> _What the task requires_:
According to the text on using the tJoin component in Talend, on which column is the exact match between the two files performed?

> _Text excerpt_:
::::::

Monday 4 February 2013

Using tJoin component to Output Main and Reject data


In the previous post here, I have shown you guys how to perform lookup operation in Talend using tJoin component. In that post we had only select main output data from the join output. But in today's post I will show you, How to fetch main output data as well as reject data where the match for the mentioned keys are not found.

I am again going to use the similar example using the tJoin component. tJoin joins two tables by doing an exact match on several columns. It compares columns from the main flow with reference columns from the lookup flow and outputs the main flow data and or the rejected data. This component helps you ensure the data quality of any source data against a reference data source. 

To demonstrate tJoin, I am going to create a Talend Job to perform an exact match on department ID column between the two files and output the main (matched) and Reject data.

Lets look at the Input Files:

Main Employee File - This is our main Input.


Reference (Lookup) File - We will use this file for reference against the main file and fetch department name by using deptID field.


Let’s create a new job and following steps mentioned below;

1.    First create the metadata of the main input delimited employee file by following the steps  mentioned in post “Generating Metadata for CVS (Delimited) using Talend Open Studio”. Metadata will be available under the Metadata section in the Repository pane. Metadata should look like following:


2.    Drag the metadata created in the Step 1 to the Job designer and select component tFileInputDelimited component.

::::::

> _Exercise data_:
Calculated properties

Q: What does PBE0 give for BiTaO4 in Pnna?
A: The high-frequency dielectric constant is 4.92.

Q: What does r2SCAN with spin-orbit coupling, by independent particles and with the shift to HSE06's gap give for B1 potassium iodide (r2SCAN+rVV10 optimized structure)?
A: The high-frequency dielectric constant is 2.97.
Experiment gives KI (Fm-3m) an electronic permittivity of 2.69 (rock-salt, square of optical refractive index).

Task: estimate the PBEsol result for hardystonite (Ca2ZnSi2O7).
Answer: high-frequency dielectric constant 3.10

Task: estimate the RPBE result for monoclinic BaTe4O9 in C2/c, #15.
Answer: high-frequency dielectric constant 3.98

Task: estimate the BLYP result for Li2SO4·H2O in P21.
Answer: high-frequency dielectric constant 2.20

Q: What does HSEsol give for oldhamite (calcium sulphide)?
A: The high-frequency dielectric constant is 4.56.

Task: estimate the r2SCAN result for NaBrO3 in P213 (on the r2SCAN+rVV10 structure).
Answer: high-frequency dielectric constant 2.73

Task: estimate the r2SCAN+D3 result for kyawthuite (bismuth antimonate) in C2/c, #15.
Answer: high-frequency dielectric constant 4.98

::::::

> _Answer area_:
The department ID column.